I have come across this Medal from the Columbian expo 1892. Sorry for the cell phone pics. I haven't purchased it. My question is would you pay the price on the flip or Haggle the price down? Below is a write up on their rarity, only 44 made. https://www.pcgs.com/News/so-called-dollars-of-worlds-columbian-exposition And one that sold on HA https://coins.ha.com/itm/so-called-...ith-original-presentation-case/a/1100-29354.s and another from coin week https://coinweek.com/coins/medals-and-tokens/1892-3-columbus-called-dollaraward-medal-obverse-die/
I don't know anything about these, so take this with a grain of salt. I like the token; I LOVE St. Gaudens. I would be tempted to buy it. The one on Heritage is a lot nicer and sold for $517.50. He misspelled "St. Gaudens". If it were me (and most people aren't ;-), I'd ask him if he was flexible on the price. If he asked me for a price, I'd offer $180 or so. If he won't budge, I'd buy at $200.
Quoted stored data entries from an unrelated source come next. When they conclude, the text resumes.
Hf₂Si (space group No. 62) by ML-r2SCAN => bulk modulus B0 137 GPa
amorphous Si₂₃Te₇₇ by ML-HSE06 (remark: a learned potential made the glass) => estimated bandgap without tail states 1.60 eV
Re (space group P63/mmc), dilute Cu solute by ML-r2SCAN => dissolution energy from the elemental solute 0.74 eV
InPt₂La₅ (space group No. 140) by ML-r2SCAN => intraband plasma frequency 2.15 eV
Ge/Ge on Pt(110) by ML-HSE06+SOC (remark: this method failed a lab check) => VBM of the first layer relative to the second layer 0.01 eV
SnTe (100) (space group No. 62) by ML-r²SCAN+rVV10 => ionisation energy 4.39 eV
GaAl₃As₄ (111) (space group No. 215) by ML-r²SCAN+rVV10 => surface energy γ 1.18 J m-2
Ga₃Al–a-HfO₂ interface by ML-r2SCAN (remark: a learned potential made the glass; this method failed a lab check) => Φm,eff 3.68 eV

{"compound": "Mg14Sb10Se19Te57 glass", "method": "ML-r²SCAN+D3", "remark": "a learned potential made the glass", "formation energy [eV/atom]": -0.21}
{"compound": "CdO2", "space_group": "Pbca", "method": "ML-r²SCAN+rVV10", "hole mass [m_e]": 1.11}
{"compound": "amorphous Co58Si42 oxide", "method": "ML-r2SCAN", "remark": "a learned potential made the glass", "static dielectric constant": 7.7}
{"compound": "monolayer Sb2Te3 on Td-MoTe2", "method": "ML-r²SCAN+rVV10 with HSE06 band edges", "remark": "this method failed a lab check", "electron barrier [eV]": 0.32}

At the ML-r2SCAN+rVV10 level, melt-quenched amorphous Si0.63Al0.25Ba0.12OxNy (N/(N+O) = 0.27) (remark: a learned potential made the glass) shows a ρ of 3.14 g/cm^3.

ML-r2SCAN meta-GGA gives hexagonal Si3As2O9 (P63/m) a predicted bandgap of 5.43 eV. ML-r²SCAN+rVV10 gives amorphous Al66Co34 oxynitride with 15% N (remark: a learned potential made the glass) an energy of formation of -2.51 eV atom⁻¹. ML-r2SCAN meta-GGA predicts that orthorhombic ScBiY2S6 (Ibca) has an electron effective mass m* of 1.02 m_0. ML-r2SCAN meta-GGA predicts that a neutral Pt vacancy in V2Pt9In (P4/mmm) (Pt-rich) has an E_form of 1.27 eV. ML-r²SCAN+rVV10 predicts that orthorhombic AlGaRb2S4 (Fddd) has an electron effective mass m* of 0.48 m_0. ML-r²SCAN+rVV10 predicts that BL As2PtSe6 (remark: this method failed a lab check) has a separation energy per unit area of 0.311 J/m^2. ML-r2SCAN meta-GGA predicts that orthorhombic Pt3Sb (Cmcm) has a G of 37.7 GPa. an ML model of a learned potential gives amorphous Si56Au24Ta20 oxynitride with 31% N a volumetric mass density of 4.51 g cm⁻³. an ML model of the study of adsorption in HSE06 (starting from r²SCAN's structures) gives hexagonal Mn12Tm2P7 (11-21) (P-6) a HSE06 adsorption energy of COOH of -2.15 eV. ML-r2SCAN meta-GGA gives a dilute solid solution of yttrium in cubic Ru (P4132) an enthalpy of solution from the pure element of 1.25 eV. ML-r²SCANh predicts that Mg2NbN3 (Cmcm) has a predicted bandgap of 2.14 eV. ML-r2SCAN meta-GGA predicts that monoclinic PbLa2O5 (C2/c) (T = 300 K) has a lattice thermal conductivity κl in the absence of isotopic disorder of 2.68 W/m·K.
Machine-learning estimates for real and hypothetical materials (not calculations):

With ML-r²SCAN, we obtain for strontium bismuth oxide (Sr3BiO) [Pm-3m] an electron-phonon resistivity at 300 K of 40 micro-ohm cm.
Calculations on intermetallic Y5Co4 [I4/mmm] with ML-GGA-PBEsol yield an electron-phonon resistivity at 300 K of 75 micro-ohm cm.
With ML-r²SCAN, we obtain for hafnium palladium phosphide (Hf2PdP3) [P-3m1] an electron-phonon resistivity at 300 K of 57 micro-ohm cm.
Calculations on Sr2Pt7In12 [P-6] with ML-GGA-PBEsol yield an electron-phonon resistivity at 300 K of 30 micro-ohm cm.
With ML-r²SCAN, we obtain for intermetallic FePt5 [Cmmm] an electron-phonon resistivity at 300 K of 12 micro-ohm cm.
With ML-r²SCAN, we obtain for intermetallic ZrCrAg [P-6m2] an electron-phonon resistivity at 300 K of 48 micro-ohm cm.
With ML-GGA-PBEsol, we obtain for intermetallic Sc3Pt4 [R-3] an electron-phonon resistivity at 300 K of 41 micro-ohm cm.
With ML-GGA-PBEsol, we obtain for intermetallic Ru4Pd5 [I4/mmm] an electron-phonon resistivity at 300 K of 18 micro-ohm cm.
Calculations on Tl2Sn3S6 [C2/m] with ML-GGA-PBEsol yield an electron-phonon resistivity at 300 K of 82 micro-ohm cm.
Calculations on intermetallic SrMgZn17 [R3m] with ML-r²SCAN yield an electron-phonon resistivity at 300 K of 18 micro-ohm cm.
With ML-r²SCAN, we obtain for intermetallic Mg8Pt2In [C2/m] an electron-phonon resistivity at 300 K of 13 micro-ohm cm.
With ML-GGA-PBEsol, we obtain for intermetallic TiMoHf2 [P42] an electron-phonon resistivity at 300 K of 83 micro-ohm cm.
## (010) Hf3Sn7O20 surface (Cmmm)
ML-r2SCAN results
valence band maximum below the vacuum level: 7.61 eV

Based on its rarity $200 seems a good price. However the ability to flip the piece for a profit would be predicted on finding the right buyer. At $200 it seems the current owner still hasn't found that person. I'm sure there's collectors but could be a long wait before you see any profit. To answer your haggle question only thing that beats a try .... is a failure. Never hurts to ask for a better price.
There appear to be about ten sold listings on eBay for this medal, or reproductions of it, just in the last few months. That makes me question how many reproductions are out there, and whether the one you posted is a reproduction...?
In the last write up from coin week, Avgustvs Saint Gavdens Fecit has been effaced from the die, I wonder if the die was effaced for the reproductions?